Next time your phone rings, you could very well feel it vibrating as if it were a throbbing heart or a Harley-Davidson motorcycle revving up. At least that’s the plan for electroactive sensor company Artificial Muscle, who introduced their new technology that produces realistic vibrations for phones and tablets at the International Consumer Electronics Show in Las Vegas this week.
From Jonathan Chang:
I love animals of the slimy and scaly variety. So of course I squealed with delight when I saw a frog smaller than a dime. This critter is now the world record holder for smallest animal with a backbone.
Remember how a couple weeks ago, I pointed to Vi Hart’s musings on spirals? Part two is now available, explaining why the Fibonacci series pops up so often in nature.

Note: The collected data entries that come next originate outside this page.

Relaxed structures from a DFT study of a vacancy of N next to interstitial H in AlN (P63mc)

They can include metastable forms, forms that only their symmetry keeps from distorting, and reference structures, such as a clean host or a free molecule. Many lattices were held, and may come from another functional. Learned potentials proposed many of the starting structures, and made any amorphous part.

A supercell with the defect (36 Al, 1 H and 35 N atoms), relaxed in r2SCAN:
72
Lattice="-7.7678 -2.6908 -4.9789 7.7678 2.6908 -4.9789 4.6607 -8.0725 4.9789" pbc="T T T"
N 1.559 -0.901 -8.054
N -1.52 -0.924 -8.007
Al 0.022 -1.809 -7.444
N -1.562 -4.476 -5.569
N 1.556 -4.535 -5.552
N 4.662 -4.479 -5.58
N -3.104 -1.792 -5.557
N 3.097 -1.82 -5.567
N 4.65 0.819 -5.613
N 0.015 -1.805 -5.547
Al 4.66 -6.284 -5.036
Al -3.115 -3.589 -4.982
Al 0.001 -3.6 -4.966
Al 3.098 -3.609 -4.975
Al -1.544 -0.895 -4.979
Al 1.564 -0.891 -4.975
Al 4.651 -0.931 -4.983
Al 1.494 -6.341 -4.93
Al 6.134 1.772 -4.93
N -4.664 -6.285 -3.074
N -1.551 -6.274 -3.085
N 4.644 -6.292 -3.115
N 7.764 -6.28 -3.087
N -3.108 -3.6 -3.092
N -0.005 -3.574 -3.066
N 3.101 -3.583 -3.079
N 6.201 -3.587 -3.095
N -1.556 -0.882 -3.067
N 1.552 -0.893 -3.074
N 4.659 -0.898 -3.079
N 7.774 -0.908 -3.064
N 1.549 -6.239 -3.028
Al -3.102 -7.165 -2.497
Al 0.001 -7.17 -2.478
Al 3.098 -7.183 -2.484
Al 6.214 -7.178 -2.492
Al -4.659 -4.49 -2.488
Al -1.554 -4.482 -2.489
Al 1.548 -4.46 -2.467
Al 4.649 -4.489 -2.505
Al 7.753 -4.484 -2.507
Al -3.113 -1.808 -2.505
Al -0.008 -1.78 -2.476
Al 3.104 -1.792 -2.488
Al 6.21 -1.798 -2.488
Al 9.325 -1.81 -2.476
Al 4.668 0.893 -2.475
N -1.542 -9.867 -0.602
N 0.003 -7.175 -0.581
N 3.118 -7.172 -0.583
N 6.236 -7.168 -0.592
N -1.551 -4.492 -0.589
N 1.542 -4.469 -0.57
N 4.639 -4.481 -0.604
N 7.697 -4.457 -0.636
N -0.038 -1.765 -0.572
N 3.093 -1.791 -0.589
Al 0.004 -8.967 0.001
Al -1.552 -6.279 -0.004
Al 1.561 -6.273 -0.002
Al 4.68 -6.273 -0.015
Al 7.827 -6.246 -0.007
Al -0.014 -3.579 0.015
Al 3.097 -3.583 0.005
Al 6.185 -3.578 -0.011
Al 1.539 -0.891 0.005
H 9.62 -5.212 0.368
N 1.566 -6.29 1.91
N 4.69 -6.263 1.883
N 7.785 -6.272 1.903
Al 3.148 -7.153 2.476
Al 6.235 -7.172 2.477

A supercell with the defect (36 Al, 1 H and 35 N atoms), relaxed in HSE06:
72
Lattice="-7.7678 -2.6908 -4.9789 7.7678 2.6908 -4.9789 4.6607 -8.0725 4.9789" pbc="T T T"
N 1.56 -0.901 -8.054
N -1.518 -0.925 -8.006
Al 0.023 -1.81 -7.443
N -1.562 -4.476 -5.569
N 1.556 -4.536 -5.552
N 4.662 -4.48 -5.58
N -3.104 -1.792 -5.557
N 3.097 -1.82 -5.567
N 4.65 0.82 -5.612
N 0.015 -1.805 -5.547
Al 4.659 -6.284 -5.036
Al -3.115 -3.589 -4.982
Al 0.001 -3.6 -4.966
Al 3.098 -3.61 -4.975
Al -1.544 -0.895 -4.98
Al 1.564 -0.891 -4.975
Al 4.651 -0.931 -4.984
Al 1.49 -6.338 -4.927
Al 6.134 1.767 -4.928
N -4.664 -6.284 -3.074
N -1.551 -6.274 -3.085
N 4.643 -6.292 -3.116
N 7.764 -6.28 -3.087
N -3.107 -3.6 -3.092
N -0.005 -3.573 -3.066
N 3.101 -3.583 -3.079
N 6.201 -3.587 -3.095
N -1.556 -0.881 -3.068
N 1.552 -0.893 -3.074
N 4.659 -0.898 -3.079
N 7.774 -0.909 -3.064
N 1.549 -6.237 -3.027
Al -3.102 -7.165 -2.498
Al 0.001 -7.171 -2.479
Al 3.097 -7.184 -2.485
Al 6.214 -7.178 -2.493
Al -4.658 -4.49 -2.488
Al -1.554 -4.482 -2.489
Al 1.548 -4.458 -2.466
Al 4.649 -4.489 -2.506
Al 7.753 -4.484 -2.508
Al -3.113 -1.808 -2.506
Al -0.008 -1.779 -2.477
Al 3.105 -1.792 -2.489
Al 6.21 -1.798 -2.488
Al 9.325 -1.81 -2.476
Al 4.668 0.893 -2.476
N -1.542 -9.867 -0.602
N 0.003 -7.175 -0.581
N 3.117 -7.172 -0.584
N 6.235 -7.168 -0.592
N -1.55 -4.492 -0.589
N 1.542 -4.469 -0.57
N 4.638 -4.481 -0.604
N 7.698 -4.458 -0.636
N -0.038 -1.765 -0.572
N 3.093 -1.791 -0.589
Al 0.004 -8.967 0
Al -1.552 -6.279 -0.004
Al 1.561 -6.273 -0.003
Al 4.68 -6.273 -0.017
Al 7.826 -6.247 -0.007
Al -0.014 -3.579 0.015
Al 3.097 -3.583 0.005
Al 6.184 -3.578 -0.012
Al 1.539 -0.891 0.005
H 9.619 -5.212 0.382
N 1.566 -6.29 1.91
N 4.689 -6.263 1.882
N 7.784 -6.272 1.903
Al 3.149 -7.153 2.474
Al 6.234 -7.172 2.477

A supercell with the defect (36 Al, 1 H and 35 N atoms), relaxed in PBEsol:
72
Lattice="-7.7678 -2.6908 -4.9789 7.7678 2.6908 -4.9789 4.6607 -8.0725 4.9789" pbc="T T T"
N 1.561 -0.9 -8.053
N -1.516 -0.924 -8.007
Al 0.025 -1.81 -7.443
N -1.56 -4.476 -5.57
N 1.559 -4.536 -5.554
N 4.659 -4.484 -5.58
N -3.104 -1.791 -5.558
N 3.099 -1.819 -5.567
N 4.654 0.821 -5.616
N 0.017 -1.805 -5.545
Al 4.65 -6.29 -5.033
Al -3.114 -3.589 -4.985
Al 0.004 -3.602 -4.967
Al 3.098 -3.608 -4.976
Al -1.543 -0.895 -4.981
Al 1.566 -0.889 -4.975
Al 4.653 -0.929 -4.984
Al 1.504 -6.343 -4.935
Al 6.137 1.781 -4.936
N -4.663 -6.284 -3.074
N -1.551 -6.275 -3.086
N 4.643 -6.293 -3.114
N 7.763 -6.28 -3.088
N -3.107 -3.601 -3.094
N -0.005 -3.573 -3.067
N 3.102 -3.582 -3.079
N 6.2 -3.587 -3.096
N -1.557 -0.882 -3.068
N 1.553 -0.893 -3.074
N 4.66 -0.897 -3.08
N 7.774 -0.909 -3.064
N 1.551 -6.235 -3.028
Al -3.103 -7.166 -2.497
Al 0.002 -7.17 -2.481
Al 3.097 -7.184 -2.484
Al 6.214 -7.178 -2.491
Al -4.657 -4.489 -2.489
Al -1.554 -4.483 -2.49
Al 1.549 -4.456 -2.466
Al 4.649 -4.49 -2.506
Al 7.752 -4.484 -2.511
Al -3.114 -1.808 -2.51
Al -0.007 -1.78 -2.479
Al 3.106 -1.791 -2.49
Al 6.211 -1.798 -2.49
Al 9.326 -1.809 -2.478
Al 4.669 0.895 -2.478
N -1.548 -9.868 -0.601
N 0.003 -7.175 -0.582
N 3.118 -7.172 -0.584
N 6.239 -7.165 -0.589
N -1.55 -4.493 -0.59
N 1.541 -4.467 -0.569
N 4.64 -4.482 -0.603
N 7.701 -4.455 -0.639
N -0.038 -1.763 -0.574
N 3.094 -1.79 -0.59
Al 0.001 -8.967 -0.003
Al -1.553 -6.281 -0.007
Al 1.561 -6.273 -0.004
Al 4.68 -6.274 -0.013
Al 7.833 -6.243 -0.007
Al -0.015 -3.576 0.014
Al 3.098 -3.582 0.005
Al 6.186 -3.577 -0.012
Al 1.54 -0.892 0.005
H 9.586 -5.232 0.42
N 1.565 -6.29 1.909
N 4.684 -6.266 1.889
N 7.783 -6.272 1.905
Al 3.141 -7.157 2.482
Al 6.233 -7.173 2.478

A supercell with the defect (36 Al, 1 H and 35 N atoms), relaxed in RPBE:
72
Lattice="-7.7678 -2.6908 -4.9789 7.7678 2.6908 -4.9789 4.6607 -8.0725 4.9789" pbc="T T T"
N 1.56 -0.901 -8.053
N -1.516 -0.923 -8.009
Al 0.024 -1.81 -7.443
N -1.56 -4.476 -5.569
N 1.56 -4.537 -5.553
N 4.658 -4.486 -5.579
N -3.104 -1.791 -5.557
N 3.099 -1.819 -5.567
N 4.653 0.823 -5.614
N 0.015 -1.805 -5.544
Al 4.638 -6.297 -5.043
Al -3.114 -3.588 -4.985
Al 0.004 -3.603 -4.967
Al 3.099 -3.609 -4.975
Al -1.544 -0.893 -4.977
Al 1.565 -0.889 -4.976
Al 4.653 -0.929 -4.984
Al 1.51 -6.344 -4.939
Al 6.139 1.787 -4.939
N -4.663 -6.284 -3.075
N -1.551 -6.275 -3.085
N 4.639 -6.295 -3.12
N 7.761 -6.281 -3.088
N -3.107 -3.6 -3.093
N -0.005 -3.573 -3.066
N 3.102 -3.582 -3.078
N 6.2 -3.589 -3.095
N -1.557 -0.878 -3.062
N 1.553 -0.893 -3.075
N 4.66 -0.897 -3.079
N 7.775 -0.909 -3.064
N 1.552 -6.235 -3.03
Al -3.103 -7.166 -2.497
Al 0.003 -7.169 -2.482
Al 3.096 -7.185 -2.485
Al 6.21 -7.178 -2.494
Al -4.657 -4.489 -2.489
Al -1.554 -4.483 -2.49
Al 1.549 -4.457 -2.466
Al 4.648 -4.492 -2.508
Al 7.753 -4.484 -2.51
Al -3.114 -1.807 -2.508
Al -0.007 -1.779 -2.478
Al 3.106 -1.791 -2.49
Al 6.211 -1.799 -2.49
Al 9.327 -1.81 -2.477
Al 4.669 0.895 -2.479
N -1.549 -9.868 -0.602
N 0.004 -7.174 -0.582
N 3.118 -7.172 -0.584
N 6.236 -7.165 -0.591
N -1.55 -4.494 -0.589
N 1.541 -4.468 -0.567
N 4.64 -4.483 -0.604
N 7.703 -4.456 -0.637
N -0.038 -1.762 -0.573
N 3.094 -1.79 -0.589
Al 0 -8.967 -0.003
Al -1.554 -6.283 -0.006
Al 1.563 -6.274 0
Al 4.678 -6.275 -0.012
Al 7.829 -6.245 -0.009
Al -0.015 -3.576 0.015
Al 3.098 -3.582 0.004
Al 6.186 -3.578 -0.012
Al 1.539 -0.892 0.005
H 9.605 -5.22 0.398
N 1.568 -6.292 1.915
N 4.684 -6.266 1.89
N 7.783 -6.272 1.903
Al 3.145 -7.155 2.501
Al 6.233 -7.173 2.477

On a somewhat serious note, you might notice a dip in internet activity on Wednesday. Several high traffic websites, such as Reddit and the Cheezburger network, are shutting down on the 18th to protest the Stop Online Piracy Act (or SOPA). Wikipedia is also thinking about joining the cause. Not sure what exactly SOPA is about? Here’s a couple of brief summaries.
From Virat Markandeya:
If every star has an orbiting planet, there would be billions of alien worlds in the Milky Way alone. Around 100 billion, but that may be a conservative estimate, astronomers reckon. There may be abundant two-sun planets like Star Wars’ Tatooine as well.
What would a sunset with another sun look like? A University of Exeter scientist has tried to render an accurate image of a sunset seen from one of the first exoplanets to be discovered, a “hot-Jupiter” 150 light years away.
Yeti crab, stalked barnacles and predatory seven-armed starfish. A hydrothermal vent near Antarctica teems with such exotic life, reports The New York Times. Twenty-three new animal species have been found and more will likely follow.
I need a regular science flick fix. The Sundance Film Festival, which begins this week, holds out promise.